Volcanic Eruptions
Back to the debate on futures positions.
I listened to this, and Jim Puplava compared his rolling over oil contracts with that of gold - the same. But oil is being used, with little storage ~ he sells his contract, and people take delivery of oil. plus the positions are in scale with the market.
With gold, the contracts aren't backed by physical gold, and jeff christian etc has no problem with this; or sort of says that they could be met, but not imemdiately - the banks aren't prepared to meet them immediately and would have to ship gold, and that woudl take time, but evrything would be OK. Christian also said quite happily - gold is a fractal reserve asset - it is a paper market. He also said gold wouldn't rise, and would be more likely to fall in teh medium long term. Most of the panel seemed to disagree with him on this.

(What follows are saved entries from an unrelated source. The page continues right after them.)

Crystal & Symmetry & System & Method & Remark & ΔH$_f$ (E$_F$ = E$_{VBM}$ + E$_g$/2) [eV] \\
\hline
CsGa$_3$ & I$\bar{4}$m2 & Se at the Cs position (SeCs), defect formation energy minimized over growth conditions & ML-r2SCAN with HSE06 band edges & further charges may be stable & 1.73 \\
GaAlAs$_2$ & R3m & O at the As position (OAs), defect formation energy minimized over growth conditions & ML-r2SCAN with HSE06 band edges & further charges may be stable & 2.84 \\
Mg$_2$AlTaN$_4$ & Pmn2$_1$ & Li at the Mg position (LiMg), defect formation energy minimized over growth conditions & ML-r2SCAN with HSE06 band edges & further charges may be stable & 1.02 \\
Be$_4$SiB$_2$N$_6$ & P$\bar{3}$ & Be vacancy (VBe), defect formation energy minimized over growth conditions & ML-r2SCAN with HSE06 band edges & further charges may be stable & 2.01 \\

But no-one addressed the most important thing - the imbalance of the market, with large short postions from commercilas in silver and gold. Strange, for a long debate, not to cover the subject. There is no such imbalance in any of the other commodity futures marekts as far as I can see. I will have to listen to it again. The recent COT report, however shows a steady increase in the commercials' long position, whilst holding a large short psoition.
John w Williams shadowstats said gold always does well during periods of negative interest rates - where inflation is higher then interest rates.